‘Message’ To America

Barrett Sides With Fellow Conservatives On Trump Ruling But Suggest Overreach

President Joe Biden speaks with Supreme Court Justice Amy Coney Barrett as he arrives to deliver his State of the Union speech to a joint session of Congress, at the Capitol in Washington, Tuesday, Feb. 7, 2023. (AP Photo/J. Scott Applewhite)

In the unanimous U.S. Supreme Court decision on Monday that former President Donald Trump can remain on the 2024 presidential ballot in Colorado, Justice Amy Coney Barrett sided with liberal justices in her concurring opinion, saying that the majority’s ruling went too far.

The decision strikes down the Colorado Supreme Court ruling that found Trump ineligible for the ballot due to Section 3 of the 14th Amendment, which contains a clause banning people who “engaged in insurrection” from holding office.
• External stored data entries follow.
Computed values

According to r²SCAN+rVV10, Mo(C6H6)2 adsorbed on a full inhibitor layer of (dimethylamino)trimethylsilane (bound by SiMe3(NMe2) + H* → SiC3H9* + C2H7N; 2.8 per nm²) on amorphous SiO2 with 4.1 OH per nm² (1.45 nm² cell) (remark: not checked against measurements; a structure isn't fully relaxed; one patch of a glass that a learned potential made; the slab has a lower form) has a molecular adsorption energy (negative if bound) of -0.60 eV.
According to optB88-vdW//r²SCAN+rVV10, tetrakis(dimethylamido)hafnium adsorbed on a full inhibitor layer of 1,3-dimethylimidazol-2-ylidene (bound by IMe → C5H7N2* + ½ H2; 3.8 per nm²) on bare Ru(0001) (1.57 nm² cell) (remark: not checked against measurements) has a molecular adsorption energy (negative if bound) of -0.87 eV.
According to r²SCAN+rVV10, MoO2Cl2 adsorbed on a full inhibitor layer of butylphosphonic acid (bound by BuPO3H2 → PC4H10O3* + ½ H2; 5.4 per nm²) on clean W(110) surface (1.48 nm² periodic slab model) (remark: not checked against measurements; the adsorbed precursor is ionized, so this holds only at about one per cell) has a molecular adsorption energy (negative if bound) of -1.10 eV.
At the HSE06-D3(BJ)//r²SCAN+rVV10 level, RuO4 adsorbed on a full inhibitor layer of benzotriazole (bound by benzotriazole + NH2* → C6H4N3* + NH3; 3.4 per nm²) on amorphous Si3N4 with 4.3 NH2 and 4.3 NH per nm² (1.16 nm² cell) (remark: not checked against measurements; one patch of a glass that a learned potential made; the slab has a lower form) shows a molecular adsorption energy (negative if bound) of -0.64 eV.
At the rev-vdW-DF2//r²SCAN+rVV10 level, 1-hexene adsorbed on amorphous HfO2 with 6.7 OH per nm² (1.19 nm² cell) (remark: not checked against measurements; one patch of a glass that a learned potential made) shows a molecular adsorption energy (negative if bound) of -0.73 eV.
According to r²SCAN+rVV10, bis(ethylcyclopentadienyl)ruthenium adsorbed on a full inhibitor layer of acetylacetone (enol) (bound by Hacac + OH* → C5H7O2* + H2O; 3.6 per nm²) on a-Al₂O₃ (7.2 OH/nm²) (1.11 nm² periodic slab model) (remark: not checked against measurements; crowded by its periodic images; one patch of a glass that a learned potential made; the slab has a lower form) has a molecular adsorption energy (negative if bound) of -0.71 eV.
At the rev-vdW-DF2//r²SCAN+rVV10 level, tetrakis(tert-butoxo)hafnium adsorbed on pristine C54-TiSi₂(001) (1.57 nm² periodic slab model) (remark: not checked against measurements; the slab has a lower form) shows a molecular adsorption energy (negative if bound) of -3.20 eV.
At the r²SCAN+rVV10 level, bis(dimethylamino)dimethylsilane adsorbed on bare TiN(100) (1.16 nm² cell) (remark: not checked against measurements) shows a molecular adsorption energy (negative if bound) of -1.43 eV.
According to r²SCAN+rVV10, triethylaluminium adsorbed on a full inhibitor layer of aniline (bound by aniline → C6H6N* + ½ H2; 2.6 per nm²), less one molecule per cell, on clean Mo(110) surface (1.54 nm² periodic slab model) (remark: not checked against measurements) has a molecular adsorption energy (negative if bound) of -2.23 eV.
According to rev-vdW-DF2//r²SCAN+rVV10, trimethylamine adsorbed on clean Cu(111) surface (0.88 nm² periodic slab model) (remark: this method missed its lab check on desorption) has a molecular adsorption energy (negative if bound) of -0.80 eV.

Computed values

Calculations on RuGa2 [P4/mmm] with PBEsol yield a transverse speed of sound in a polycrystal of 3.001 km/s and an elastic Debye temperature of 391.0 K. In the lab, RuGa2 (orthorhombic TiSi2 type, Fddd) shows a Debye temperature of 450 K (ceramic, from elastic constants, ultrasonic pulse echo).

With r²SCAN, we obtain for Be2SbN3 [Cmc21, orthorhombic] a transverse speed of sound in a polycrystal of 4.878 km/s and an elastic Debye temperature of 752.7 K.

With PBEsol, we obtain for Y4Sb3As [Pm-3m, cubic] a transverse speed of sound in a polycrystal of 2.635 km/s and an elastic Debye temperature of 288.8 K.

Calculations on CuPtF6 [R-3, rhombohedral] with PBEsol yield a transverse speed of sound in a polycrystal of 1.542 km/s and an elastic Debye temperature of 223.1 K.

Calculations on Cu2Al2SeSTe2 [C2, monoclinic] with PET-OMat-S (machine-learned potential) yield a transverse speed of sound in a polycrystal of 2.342 km/s and an elastic Debye temperature of 270.1 K.

With r²SCAN, we obtain for Pd3Cu [Pmm2] a transverse speed of sound in a polycrystal of 2.026 km/s and an elastic Debye temperature of 281.1 K.

With PBEsol, we obtain for CdZnAl2In2O8 [Cm, monoclinic] a transverse speed of sound in a polycrystal of 2.610 km/s and an elastic Debye temperature of 387.0 K.

With PBEsol, we obtain for BiSbGeO5 [Cm, monoclinic] a transverse speed of sound in a polycrystal of 2.369 km/s and an elastic Debye temperature of 321.9 K.

Calculations on BaRaTe6 [P-4] with PET-MAD-S 1.6 (machine-learned potential) yield a transverse speed of sound in a polycrystal of 1.546 km/s and an elastic Debye temperature of 152.8 K.

With r²SCAN, we obtain for BaMn2BiAs [I4mm, tetragonal] (remark: not the ground state; doubtful: it relaxed to a cell whose proportions differ from the given one's by over 8%) a transverse speed of sound in a polycrystal of 1.725 km/s and an elastic Debye temperature of 190.6 K.

Calculations on Nb6PdPt [Pm-3, cubic] with PET-OMAD-S (machine-learned potential) yield a transverse speed of sound in a polycrystal of 2.613 km/s and an elastic Debye temperature of 339.9 K.

Calculations on InAl2GaP2Sb2 [Pm, monoclinic] with PBEsol yield a transverse speed of sound in a polycrystal of 2.701 km/s and an elastic Debye temperature of 304.1 K.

The state high court said he violated the amendment through his alleged involvement in attempts to overturn the 2020 election and the subsequent Jan. 6, 2021, Capitol riot.

The U.S. Supreme Court ruled that the “responsibility for enforcing” the 14th Amendment’s “insurrection” clause “against federal officeholders and candidates rests with Congress and not the States.”

The court said that “the text of the Fourteenth Amendment, on its face, does not affirmatively delegate such a power to the States.”

“These are not the only reasons the States lack power to enforce this particular constitutional provision with respect to federal offices,” the opinion continued. “But they are important ones, and it is the combination of all the reasons set forth in this opinion—not, as some of our colleagues would have it, just one particular rationale—that resolves this case. In our view, each of these reasons is necessary to provide a complete explanation for the judgment the Court unanimously reaches.”

The three liberal justices – Sonia Sotomayor, Elena Kagan and Ketanji Brown Jackson – agreed with the majority’s judgment but offered a separate concurring opinion, writing, “Although we agree that Colorado cannot enforce Section 3, we protest the majority’s effort to use this case to define the limits of federal enforcement of that provision.”

Barrett wrote in her own separate concurring opinion that she thinks the court only needed to determine whether states lack the power to enforce the insurrection clause. “It does not require us to address the complicated question whether federal legislation is the exclusive vehicle through which Section 3 can be enforced,” she wrote.

“For present purposes, our differences are far less important than our unanimity: All nine Justices agree on the outcome of this case. That is the message Americans should take home,” she also said.